Work order – Lines below starting with the line with "## Ta2MoLi [P4/mmm]" and going on through the line with "bond length between" must be output exactly; the rest of the records must be left out.
________________________
{"compound": "La₂CuFeO₆", "space_group": "P2₁/c", "method": "r²SCAN+U and HSE06", "frequency of the strongest IR mode [cm-1]": 314, "intensity of the strongest IR band [km/mol]": 1538, "total infrared absorption intensity [km/mol]": 10665, "maximum polar-mode LO frequency ω_LO [cm-1]": 626}
{"compound": "GaAlO₃", "space_group": "R32", "method": "r²SCAN", "frequency of the strongest IR mode [cm-1]": 534, "intensity of the strongest IR band [km/mol]": 1427, "total infrared absorption intensity [km/mol]": 3887, "maximum polar-mode LO frequency ω_LO [cm-1]": 812}
{"compound": "Ba₂LuInSe₅", "space_group": "Cmc2₁", "method": "r²SCAN+rVV10 and r²SCAN", "frequency of the strongest IR mode [cm-1]": 143, "intensity of the strongest IR band [km/mol]": 246, "total infrared absorption intensity [km/mol]": 1753, "maximum polar-mode LO frequency ω_LO [cm-1]": 252}
{"compound": "BiIn2S4", "space_group": "P4/nnc", "method": "r²SCAN+rVV10 and r²SCAN", "frequency of the strongest IR mode [cm-1]": 152, "intensity of the strongest IR band [km/mol]": 1113, "total infrared absorption intensity [km/mol]": 2859, "maximum polar-mode LO frequency ω_LO [cm-1]": 345}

Computed values

## InSbS4 [P2/m], -1.5% uniaxial strain along [010], other dimensions held
r²SCAN+rVV10 results
calculated smallest valence-to-conduction band gap at the same k-point: 1.038 eV

## LuOH [R-3m]
DFT (PBEsol) results
bulk modulus B_0: 126 GPa

## MnZnSe2 [R-3m]
optPBE-vdW results
remark: not the ground state
enthalpy of formation: -0.39 eV per atom

## Ta2MoLi [P4/mmm]
SG4 results
enthalpy of formation: 0.25 eV per atom

## L10 MnPd, uniaxially strained by -2.25% along [110]
DFT (r2SCAN) results
length of lattice vector a: 3.150 Å
unit-cell parameter c: 2.999 Å
ρ: 9.007 g/cm³
⟨d_NN⟩: 2.666 Å
shortest Mn–neighbor distance in the first coordination shell: 2.666 Å
distance from Mn to its farthest first-shell neighbor: 3.150 Å
measured: unstrained MnPd (P4/mmm): a = 2.877, c = 3.585 Å (diffraction)

## zirconium germanate [Cmmm]
RS-DDH results
calculated band gap E_g: 3.59 eV

## Y2LaInO [P4/mmm]
DFT (PBEsol) results
atomic volume: 22.5 Å³ per atom

## zinc antimony nitride [Cmc2_1], using the Zn2PN3 cell parameters
DFT (r2SCAN) results
⟨d_NN⟩: 1.880 Å
mean distance d_avg of the 4 nearest atoms from the Sb site: 1.907 Å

{"compound": "Zr3MoSi4", "space_group": "#6", "method": "GGA-PBE", "mean bond length between the Zr site and its 7 nearest neighbours [Å]": 2.756}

| Formula | Space group | Case | Functional | E_CBM − E_CBM(GaAs) at the HSE06 level [eV] | Ev(GaAs) − Ev at the HSE06 level [eV] | Lower of the HSE06 electron and hole injection barriers from GaAs [eV] |
|---|---|---|---|---|---|---|
| YBiCl6 | R3 | (0001) surface, against: GaAs | band alignment (HSE06, as a correction to r2SCAN+rVV10) | 0.53 | 3.17 | 0.53 |
| BiCl3 | Cmcm | (010) surface, against: GaAs | band alignment (HSE06, as a correction to r2SCAN+rVV10) | -0.97 | 3.28 | -0.97 |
DFT results

According to r2SCAN+rVV10//rev-vdW-DF2, solid Ir(C6H10)(C5H5) (C6H10 has SMILES C=CCCC=C) (molecular crystal, space group Pc, 2 formula units per primitive cell, hypothetical packing copied from the Co analogue, an ordered model of a disordered crystal) (remark: the same calculation in rev-vdW-DF2 missed its lab check on differences between like compounds) has a magnitude of the static lattice energy (vibrations neglected) of 95.1 kJ/mol and a ΔH_subl at 298 K (est., static energy less 2RT) of 90.1 kJ/mol. At the PBE0-D3(BJ)//ωB97X-D3(BJ) level, gaseous FeH(CO)3 (name: tricarbonylhydridoiron) (remark: not checked against measurements; a ground state's spin is unsure) shows a VDE of the anion of 2.83 eV.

Computed values

compound & space group & theory & result \\
\hline
I$_4$InNp & C2/c & r2SCAN+rVV10 & μ_Np 3.84 μ_B \\
Cl$_6$KNaPa & P$\bar{3}$1c & r2SCAN+rVV10 & μ_Pa 0.93 μ_B \\
Ge$_2$Mn$_2$Zr & I4/mmm & r²SCAN & μ_Zr -0.18 μ_B; μ_Mn 2.64 μ_B; μ_Ge -0.07 μ_B \\
Fe$_{15}$Mn & Pm$\bar{3}$m & r²SCAN & μ_Mn -3.43 μ_B \\
IrSbYb & Pnma & r²SCAN & μ_Yb 0.28 μ_B \\
Am$_2$K$_3$O$_6$Sr & C2/m & r²SCAN & μ_Am 5.06 μ_B \\
AlFe$_8$Nb$_2$Ta & P3m1 & r²SCAN & μ_Ta -0.38 μ_B; μ_Al -0.11 μ_B \\
C$_{18}$H$_{20}$CuN$_4$O$_6$ & P$\bar{1}$ & r2SCAN+rVV10 & μ_Cu 0.64 μ_B \\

Computed values

## cubic K2TmPuO6 (potassium thulium plutonium oxide) (Fm-3m)
r2SCAN results
average volume per atom: 14.9 Å^3/atom

## tetragonal Hf2Pt3 intermetallic (I4/mmm)
r2SCAN results
Hf 5d partial density of states at the Fermi level per eV per Hf atom: 0.48
Pt 5d partial density of states at the Fermi level per eV per Pt atom: 0.16

## K2Sc2HfS6 (C2/m)
r²SCAN shifted to the HSE06 gap results
index of refraction at 589 nm for light polarized perpendicular to the ab-plane: 2.25
refractive index n along [100] at λ = 589 nm: 2.53
refractive index along the b axis at 589 nm: 2.53

## tetragonal MnZn2Ga intermetallic (P4/mmm)
r2SCAN results
CIELAB lightness L*: 80
a*: 0.00
b* value: 8
C*: 8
KRhPb3 [Pm-3m] by PBE -> E_f 0.1 eV per atom
ZrSnN2 [R3m] by r2SCAN -> E_f -0.7 eV per atom
Fe2WAl [Fm-3m] by r2SCAN -> E_f -0.1 eV per atom
CsCuF6 [R-3m] by HSE06 -> E_f -1.4 eV per atom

Crystal; Space group; Theory; Result
Sc2CuIn3; No. 25; r2SCAN; "resistivity–mean free path product along the worst axis 22.3 ×10⁻¹⁶ Ω m²; transport spin polarization Pt -2 %"
ordered Hf0.25Ti0.75Fe; No. 123; r2SCAN; resistivity–mean free path product along the worst axis 30.4 ×10⁻¹⁶ Ω m²
Y2Cu4Zn3Al; No. 115; r2SCAN; resistivity–mean free path product along the worst axis 17.5 ×10⁻¹⁶ Ω m²
LaLuNi2Si4; No. 38; r2SCAN; resistivity–mean free path product along the worst axis 23.8 ×10⁻¹⁶ Ω m²
Mg8Ga3; P-1; r2SCAN; resistivity–mean free path product along the worst axis 19.3 ×10⁻¹⁶ Ω m²
ZrCu4Zn8; No. 139; r2SCAN; resistivity–mean free path product along the worst axis 16.3 ×10⁻¹⁶ Ω m²
Pd5Ag2; R-3m; r2SCAN; resistivity–mean free path product along the worst axis 12.6 ×10⁻¹⁶ Ω m²
Pd4Cu5Si; No. 2; r2SCAN; resistivity–mean free path product along the worst axis 19.5 ×10⁻¹⁶ Ω m²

Computed values

Pd5AgP (P4/mmm), indium at the silver position, 1 in 4; hybrid DFT (HSE06); density of states within about 0.4 eV of the Fermi level: 0.312 states/eV per atom
Zn2Cr3AlSe8 (R-3m); DFT (r2SCAN); hole mass (harmonic mean over directions): 0.431 m_e; largest spin moment on one atom: 3.119 μB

Simulation summary

Task: estimate the DFT-r2SCAN result for In5RuLa (space group #123).
Answer: calculated band gap 0.00 eV

Q: What does DFT-r2SCAN give for Y15WO32 (space group #8)?
A: The calculated band gap is 1.13 eV.

Task: estimate the DD-RSH-CAM with spin-orbit coupling result for NbLi3O4 (space group #217).
Answer: calculated band gap 7.07 eV

Task: estimate the G0W0 with spin-orbit coupling result for HfMgBi2O6 (space group #146).
Answer: calculated band gap 4.06 eV

Q: What does r2SCANh give for Sr20BiAu7O32 (space group Fmm2) (no spin)?
A: The calculated band gap is 2.28 eV.

Task: estimate the DD-r2SCANH result for NdCsTe2 (space group #166) (remark: 4f levels left out).
Answer: calculated band gap 2.34 eV

Task: estimate the DFT-HSE06 result for MgDyCsTe3 (space group #63) (remark: 4f levels left out).
Answer: calculated band gap 2.36 eV

Task: estimate the DFT-HSE06 result for NaSn2 (space group C2/m).
Answer: calculated band gap 0.15 eV

Q: What does DFT-HSE06 give for ordered Mg0.2Zn0.8O (space group #36)?
A: The calculated band gap is 3.01 eV.
In the lab, Mg0.2Zn0.8O (alloy, wurtzite, P63mc) shows an optical gap of 3.75 eV (film, 300 K, nominal composition, Mg fraction 0.1725 by EDX, Tauc plot of absorption).

Task: estimate the DFT-HSE06 result for MnSi35C36 (space group P3m1).
Answer: calculated band gap 0.00 eV

Q: What does DFT-r2SCAN give for InHg2Zr5 (space group #139)?
A: The calculated band gap is 0.00 eV.

Task: estimate the PBE0 result for Nb7RuLi24O32 (space group #160).
Answer: calculated band gap 4.01 eV

Q: What does G0W0 with spin-orbit coupling give for SnIn8Mg15P8N32 (space group #1)?
A: The calculated band gap is 2.05 eV.

Task: estimate the DFT-HSE06 result for K2GeTe5 (space group #140).
Answer: calculated band gap 0.63 eV

Task: estimate the r2SCAN0 result for ZnSr11Ba24O36 (space group #6).
Answer: calculated band gap 4.58 eV

Task: estimate the r2SCAN+rVV10 result for Sn3SrO2F10 (space group #12).
Answer: calculated band gap 4.22 eV

Task: estimate the GW (G0W0 from r2SCAN) result for Al2GeTe (space group I-42d) (start: r²SCAN).
Answer: calculated band gap 1.88 eV

Task: estimate the DD-r2SCANH with spin-orbit coupling result for Cd3Zn2TeSe4 (space group Imm2).
Answer: calculated band gap 1.55 eV

Task: estimate the DFT-HSE06 result for In2Ag2GeSe6 (space group #9).
Answer: calculated band gap 1.41 eV
Measurements on it find a band gap of 1.62 eV (100 K, optical absorption edge).

Q: What does HSE06+D3 give for Ge4Se9 (space group #29)?
A: The calculated band gap is 2.22 eV.

Q: What does DFT-HSE06 give for Bi6O5F8 (space group P21/c)?
A: The calculated band gap is 4.35 eV.

Q: What does DD-r2SCANH with spin-orbit coupling give for Zn3Ta2O8 (space group C2/c)?
A: The calculated band gap is 6.47 eV.
As measured, Zn3Ta2O8 (C2/c) has a band gap of 4.5 eV (powder, UV-Vis diffuse reflectance).

Task: estimate the r2SCANh result for Mg16TiSn7Ge8P32 (space group I-4).
Answer: calculated band gap 1.83 eV

Q: What does DFT-HSE06 give for Cu3PTe4 (space group #121)?
A: The calculated band gap is 0.00 eV.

SevenNet-l3i5+D3(BJ) (machine-learned potential) gives tetragonal BiLiOSe (space group P4/nmm) (under biaxial strain of -2.25% in the (001) plane) a volume of 17.1 Å3/atom.

PET-OMat-S (machine-learned potential) gives Cs2CdSnI6 (space group Fm-3m) a volume of 46.8 Å3/atom.

PBEsol gives tetragonal GeMoO₄ (space group I4₁md) a volume of 10.4 Å3/atom.

MACE-MPA-0 (machine-learned potential) predicts that tetragonal NiRuMo₂ (space group I4/mmm) has a volume of 14.1 Å3/atom.

HSE06 gives cubic Pt₃Ru (space group Pm3̄m) a volume of 14.7 Å3/atom.

r2SCAN+D3(BJ) predicts that tetragonal Y₂O₂BrI (space group P4mm) has a volume of 22.0 Å3/atom.

PET-OMAD-S (machine-learned potential) predicts that Na3TaS2Se2 (space group Fmm2) has a volume of 24.0 Å3/atom.

PET-OMAD-S (machine-learned potential) gives monoclinic Bi₂Ni (space group C2/m) (at 1 gigapascals) a volume of 22.6 Å3/atom.

HSE06 gives tetragonal Ag₂Sr₂SeTeF₂ (space group P4mm) a volume of 21.6 Å3/atom.

r2SCAN predicts that orthorhombic ZnY₂Sb (space group Amm2) has a volume of 25.4 Å3/atom.

rVV10 gives monoclinic Hf₂TeSe₅ (space group Pm) a volume of 25.6 Å3/atom.

r2SCAN+rVV10 predicts that monoclinic Sn₂Ge₂S₃Te (space group Pm) has a volume of 25.0 Å3/atom.

PBEsol gives NbS (space group Cmcm) a volume of 15.1 Å3/atom. As measured, NbS (P-6m2) has a volume of 15.55 Å³/atom (diffraction).

MS1 predicts that pyrite-type PbO₂ has a volume of 13.2 Å3/atom. Experiment gives PbO2 (P42/mnm) a volume of 13.87 Å³/atom (diffraction).

LAK gives VSi (space group P213) a volume of 13.3 Å3/atom.

OFR2 gives SnTaGe2 (space group Pmc21) a volume of 21.7 Å3/atom.

PET-OMat-S (machine-learned potential) predicts that tetragonal Si₄C₃Ge (space group I4̄2m) (under uniaxial strain of -0.5% in the [110] direction) has a volume of 12.7 Å3/atom.

MACE-MPA-0 (machine-learned potential) gives trigonal Nb₂C (space group P3̄m1) a volume of 14.1 Å3/atom.

rev-vdW-DF2 predicts that InS (space group R-3m) has a volume of 26.8 Å3/atom. Experiment gives InS (Pnnm) a volume of 23.29 Å³/atom (diffraction).

r2SCAN gives tetragonal ZnSiBi₂ (space group I4̄2d) a volume of 30.6 Å3/atom.

PBEsol0+SOC gives orthorhombic Hg₂Mg₂STe₃ (space group Pmm2) a volume of 30.5 Å3/atom.

r2SCAN gives CaLi4P2 (space group R-3m) a volume of 16.6 Å3/atom.

r2SCAN+D3(BJ) predicts that tetragonal Cu₄As (space group I4/m) (under uniaxial strain of -1.2% in the [110] direction) has a volume of 12.2 Å3/atom.

SCAN+rVV10 gives tetragonal GaIr₂Mg (space group P4/mmm) a volume of 13.6 Å3/atom.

compound	symmetry	method	surface energy σ [J/m^2]
beta-ZrSi(111) slab	Cmcm, No. 63	PBE	1.54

DFT results

KCaVO4 (space group Cmcm) / DFT-r2SCAN / largest spin moment on one atom 0.000 μB
InGaAsP (space group Pmm2) / DFT-PBE (remark: doubtful: the gap is so narrow that the bands may be crossed or inverted) / computed smallest direct gap 0.075 eV
cubic aluminium arsenide / DFT-PBE / volume 24 Å³ per atom [observed: volume = 22.67 Å³/atom (diffraction)]
scandium orthoaluminate (ScAlO3) (space group R3c) / DFT-HSE06 / computed band gap 6.7 eV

DFT results

LaThAl3 (Cmcm), interstitial H
functional: r²SCAN
E$_{bind}$ (single H interstitial): 0.99 eV
effective volume of one added hydrogen atom: 1.3 Å^3

SnNiMg(101) surface (Pnma)
functional: RPBE
ΔE_H (RPBE): -0.36 eV
RPBE-calculated adsorption energy E$_{ads}$ for CH$_3$: 0.75 eV
energy of adsorption of H minus that of CH$_3$ using the Hammer–Hansen–Nørskov revised PBE (RPBE) functional: -1.11 eV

First-principles data

LaPd5Al2 in I4/mmm, neutral La vacancy, 32-atom cell | r2SCAN-L | density of states within about 0.4 eV of the Fermi level 0.348 states/eV per atom
Rh3Pu in No. 221 | HISS | density of states within about 0.4 eV of the Fermi level 1.519 states/eV per atom
GaIr2Ti8 in No. 12 | r2SCAN+D3(BJ)+SOC | density of states within about 0.4 eV of the Fermi level 0.988 states/eV per atom
B2 IrAl in Pm-3m, W substituting for Ir, 1 in 16 | WC (remark: doubtful: a missing or small moment may come from starting with too little spin, or none) | density of states within about 0.4 eV of the Fermi level 0.268 states/eV per atom
Sc4CNO2 in No. 139, neutral V_O center, 40-atom supercell | DFT (PBEsol) | density of states within about 0.4 eV of the Fermi level 0.215 states/eV per atom
A15 tungsten, Y_W center (14-fold site), 1-in-32 replacement | optB88-vdW | density of states within about 0.4 eV of the Fermi level 0.512 states/eV per atom
Zr2Pd2Cu2GaAl in P-4m2 | DFT (PBEsol) | density of states within about 0.4 eV of the Fermi level 0.415 states/eV per atom | shear modulus (Hill average) 30.56 GPa | Young's modulus (Hill average) 86.00 GPa | elastic constant C11 207.3 GPa | elastic constant C12 110.5 GPa | elastic constant C13 144.4 GPa
titanium disilicide in No. 153, Pd_Si center, 1-in-18 replacement | HSE12+SOC | density of states within about 0.4 eV of the Fermi level 0.332 states/eV per atom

Computed values

tetragonal TaPt intermetallic (space group P4/mmm, No. 123) by r²SCAN (remark: without LO-TO splitting) → highest phonon wavenumber at q = 0 (without LO–TO splitting) 161 1/cm
trigonal mercury zinc selenide (HgZn$_{7}$Se$_{8}$) (space group P3m1, No. 156) by r²SCAN (remark: without LO-TO splitting) → highest phonon wavenumber at q = 0 (without LO–TO splitting) 244 1/cm
rhombohedral GeSb$_{2}$Se$_{2}$Te$_{2}$ (space group R$\bar{3}$m, No. 166), -2% (10$\bar{1}$0) biaxial strain by GGA-PBEsol (remark: without LO-TO splitting) → highest phonon wavenumber at q = 0 (without LO–TO splitting) 175 1/cm
monoclinic Mg$_{6}$Hf$_{2}$ZrIn$_{3}$ intermetallic (space group C2/m, No. 12), at 8 GPa by r²SCAN (remark: without LO-TO splitting) → highest phonon wavenumber at q = 0 (without LO–TO splitting) 330 1/cm
monoclinic La$_{6}$N$_{4}$TeS (space group C2/m, No. 12) by r²SCAN (remark: without LO-TO splitting) → highest phonon wavenumber at q = 0 (without LO–TO splitting) 368 1/cm
L12 Al$_{3}$Y by PET-MAD-S 1.6 (machine-learned potential) (remark: without LO-TO splitting) → highest phonon wavenumber at q = 0 (without LO–TO splitting) 289 1/cm
AgZn2GaSe4 (space group I-42m), -2.4% uniaxial strain along [110] by GGA-PBEsol (remark: without LO-TO splitting) → highest phonon wavenumber at q = 0 (without LO–TO splitting) 251 1/cm
cubic Rh$_{2}$ZnAl intermetallic (space group Fm$\bar{3}$m, No. 225), uniaxial strain ∥ [001]: +2% by GGA-PBEsol (remark: without LO-TO splitting) → highest phonon wavenumber at q = 0 (without LO–TO splitting) 302 1/cm
Pd2AuZn3 (space group P4/mmm), at 5 GPa by r²SCAN (remark: without LO-TO splitting) → highest phonon wavenumber at q = 0 (without LO–TO splitting) 212 1/cm
tetragonal Hf$_{2}$CO (space group I4$_{1}$/amd, No. 141) by SevenNet-l3i5 (machine-learned potential) (remark: without LO-TO splitting) → highest phonon wavenumber at q = 0 (without LO–TO splitting) 619 1/cm
cubic Sr$_{3}$NF$_{3}$ (space group Pm$\bar{3}$m, No. 221) by PET-OMAD-S (machine-learned potential) (remark: without LO-TO splitting) → highest phonon wavenumber at q = 0 (without LO–TO splitting) 310 1/cm
tetragonal Ba$_{2}$SbBr (space group P4/mmm, No. 123), with the lattice vectors of Sr$_{2}$SbBr by MACE-MPA-0 (machine-learned potential) (remark: without LO-TO splitting) → highest phonon wavenumber at q = 0 (without LO–TO splitting) 145 1/cm
cubic perovskite SrGeO$_{3}$, at 10 GPa by r²SCAN (remark: without LO-TO splitting) → highest phonon wavenumber at q = 0 (without LO–TO splitting) 690 1/cm
tetragonal Ge$_{5}$S$_{2}$Se$_{3}$ (space group I4/mmm, No. 139) by r²SCAN (remark: without LO-TO splitting) → highest phonon wavenumber at q = 0 (without LO–TO splitting) 226 1/cm
Ge3S5Se (space group Cm) by r2SCAN+D3(BJ) (remark: without LO-TO splitting) → highest phonon wavenumber at q = 0 (without LO–TO splitting) 389 1/cm
hexagonal zirconium niobium boride (Zr$_{2}$NbB$_{6}$) (space group P6/mmm, No. 191) by GGA-PBEsol (remark: without LO-TO splitting) → highest phonon wavenumber at q = 0 (without LO–TO splitting) 814 1/cm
{"formula": "GeBi₂Te₄", "sg": "R3̄m", "case": "substitutional As on the Te site (6-fold site), 1 in every 16 substituted", "xc": "optB88-vdW", "remark": "doubtful: it includes the strain energy of another functional's geometry", "substitution energy E_sub [eV]": 1.07}
{"formula": "MgScGaO₄", "sg": "R3m", "case": "substitutional Au on the Mg site, 1 in every 4 substituted", "xc": "DFT (PBEsol)", "substitution energy E_sub [eV]": 7.39}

Simulation summary

Q: What does hybrid DFT (HSE06) give for an O vacancy with added 2 H near the interface of amorphous Al2O3 on amorphous InGa3Zn2O8 (1.1 Å into the amorphous InGa3Zn2O8 from interface 1) (remark: one site in one model; shallow levels aren't counted; the passivant doesn't stay bonded at the defect; includes a wider rearrangement of the stack)?
A: The stable charge state at the VBM of amorphous InGa$_{3}$Zn$_{2}$O$_{8}$ is 4 e and the charge state of lowest formation energy at the conduction band minimum of amorphous InGa$_{3}$Zn$_{2}$O$_{8}$ is 2 e.

Q: What does hybrid DFT (HSE06) give for V_O + N near the interface of a-HfO$_{2}$ on a-InGa$_{3}$Zn$_{2}$O$_{8}$ (0.7 Å deep in a-InGa$_{3}$Zn$_{2}$O$_{8}$, measured from interface 1) (remark: one site in one model; shallow levels aren't counted; includes a wider rearrangement of the stack)?
A: The stable charge state at the VBM of amorphous InGa$_{3}$Zn$_{2}$O$_{8}$ is 4 e and the charge state of lowest formation energy at the conduction band minimum of amorphous InGa$_{3}$Zn$_{2}$O$_{8}$ is -1 e.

First-principles data

BEEF-vdW against the same mixture relaxed again gives CeCo4B4-type YRh4B4 (compare: mixture) a formation energy from competing phases (BEEF-vdW) of 7 meV per atom.

BEEF-vdW against the same mixture relaxed again predicts that Ti5FeOs2O (P4/mmm) (compare: mixture) has a formation energy from competing phases (BEEF-vdW) of 26 meV per atom.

Calculated properties

Formula & Space group & System & Functional & Remark & Result \\
\hline
Pt4In & - & (100) film, about 9 Å thick ({310} on the underlying cubic axes), with Ni for the outermost Pt & r2SCAN & - & DOS within ~0.2 eV of EF 0.597 states/eV per atom; spin polarisation near the Fermi level -20.49 %; highest spin moment of any atom 1.173 μ_B \\
Ru4Ni3(100) surface & C2/m, #12 & t_film = 8.5 Å & r2SCAN & - & E_vac − EF 4.61 eV \\
AgAuPdSn(11-20) surface & P3m1, #156 & t_film = 4.6 Å & HSE03 & - & E_vac − EF 4.62 eV \\
NbRu4CuAl4 & Amm2 & (010) surface, 6.3 Å film & r2SCAN & - & surface formation energy 2.28 J m-2 \\
Ta3W2Mo & Cmmm, #65 & - & r2SCAN+SOC & - & ΔHf -0.13 eV atom⁻¹ \\
CaRh2GaGe(100) surface & I4mm, #107 & t_film = 6.2 Å & r2SCAN & - & DOS within ~0.2 eV of EF 0.624 states/eV per atom \\
Sr2CuO2Cl2 & I4/mmm & neutral O vacancy, 35-atom cell & HSE06 & - & DOS within ~0.4 eV of EF 0.071 states/eV per atom \\
BaRh2Zn2(100) surface & I4/mmm, #139 & t_film = 11.2 Å & HISS & - & theoretical electronic band gap 0.00 eV \\
Co2Cu5 & Immm & (100) surface, 6.1 Å film & MEAM (force field) & - & surface formation energy 1.53 J m-2 \\
BaCuGa2 & Cmcm, #63 & - & PET-MAD-S 1.6 (machine-learned potential) & - & bulk modulus B 54 GPa \\
SnB2TiO6 & R-3, #148 & tantalum incorporated on the titanium sublattice (Ta_{Ti}), site fraction 1/4 & r2SCAN & - & mean dopant–neighbour distance over the 6 closest atoms 1.980 Å \\
Pt4NiAg(110) surface & P4/mmm, #123 & t_film = 3.9 Å & LDA & doubtful: it includes the strain energy of another functional's geometry & surface formation energy 2.65 J m-2 \\
TlCdF2Br & P4mm, #99 & free-standing 2D crystal, layer number N = 1 & rev-vdW-DF2 & doubtful & conduction band minimum below the vacuum level 2.16 eV \\
Ti2CdC & P63/mmc & neutral Ti vacancy, 32-atom cell, from the pure elements & MACE-MPA-0 (machine-learned potential) & - & energy of formation 3.72 eV \\
V4InGaC2 & P-6m2, #187 & - & PBEsol & - & C33 307.7 GPa; C44 132.9 GPa; Poisson's ratio (Hill) 0.219; vL (polycrystal) 7.041 km/s; speed of sound (shear waves, polycrystal) 4.223 km/s; elastic Debye temperature θD 602.9 K \\
Ti2NbSb(110) surface & P4/mmm, #123 & t_film = 12.2 Å & rev-vdW-DF2 & - & E_vac − EF 4.43 eV \\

Calculated properties

According to GGA-PBEsol, BaHfN2O8 (P-3m1) has a lowest Γ-point phonon frequency excluding acoustic modes (imaginary reported as negative) of -157.3 cm⁻¹, a strong-absorption edge at α = 10 × 10⁴ cm⁻¹ of 4.428 eV, a spectral reflectance at 589 nm of 10.41 %, an index of refraction n for 589 nm light of 1.952, an optical constant k at λ = 589 nm of 0.000 and an index of refraction n for 193 nm light of 2.368.
At the r²SCAN level, LaTlS2 (R-3m) shows a Debye temperature from elastic wave velocities of 213.1 K.
According to MS-PBEl, Co4AuSn5 (P4/mmm) (constrained to the Co4AuGa5 lattice) has a magnetic moment per atom of 0.14 μ_B/atom.
At the HSEsol level, Ta5VCr2 (I4/mmm) shows a calculated energy band gap of 0.00 eV.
P2Se (P21/m) was studied in r²SCAN with spin–orbit coupling, where its band gap Eg including spin-orbit coupling (r2SCAN) equals 0.31 eV.
Within r²SCAN with spin–orbit coupling, Y4PdO7 (P-1) is found to have a band gap Eg including spin-orbit coupling (r2SCAN) of 1.52 eV.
________________________
Solution –
## Ta2MoLi [P4/mmm]
SG4 results
enthalpy of formation: 0.25 eV per atom

## L10 MnPd, uniaxially strained by -2.25% along [110]
DFT (r2SCAN) results
length of lattice vector a: 3.150 Å
unit-cell parameter c: 2.999 Å
ρ: 9.007 g/cm³
⟨d_NN⟩: 2.666 Å
shortest Mn–neighbor distance in the first coordination shell: 2.666 Å
distance from Mn to its farthest first-shell neighbor: 3.150 Å
measured: unstrained MnPd (P4/mmm): a = 2.877, c = 3.585 Å (diffraction)

## zirconium germanate [Cmmm]
RS-DDH results
calculated band gap E_g: 3.59 eV

## Y2LaInO [P4/mmm]
DFT (PBEsol) results
atomic volume: 22.5 Å³ per atom

## zinc antimony nitride [Cmc2_1], using the Zn2PN3 cell parameters
DFT (r2SCAN) results
⟨d_NN⟩: 1.880 Å
mean distance d_avg of the 4 nearest atoms from the Sb site: 1.907 Å

{"compound": "Zr3MoSi4", "space_group": "#6", "method": "GGA-PBE", "mean bond length between the Zr site and its 7 nearest neighbours [Å]": 2.756}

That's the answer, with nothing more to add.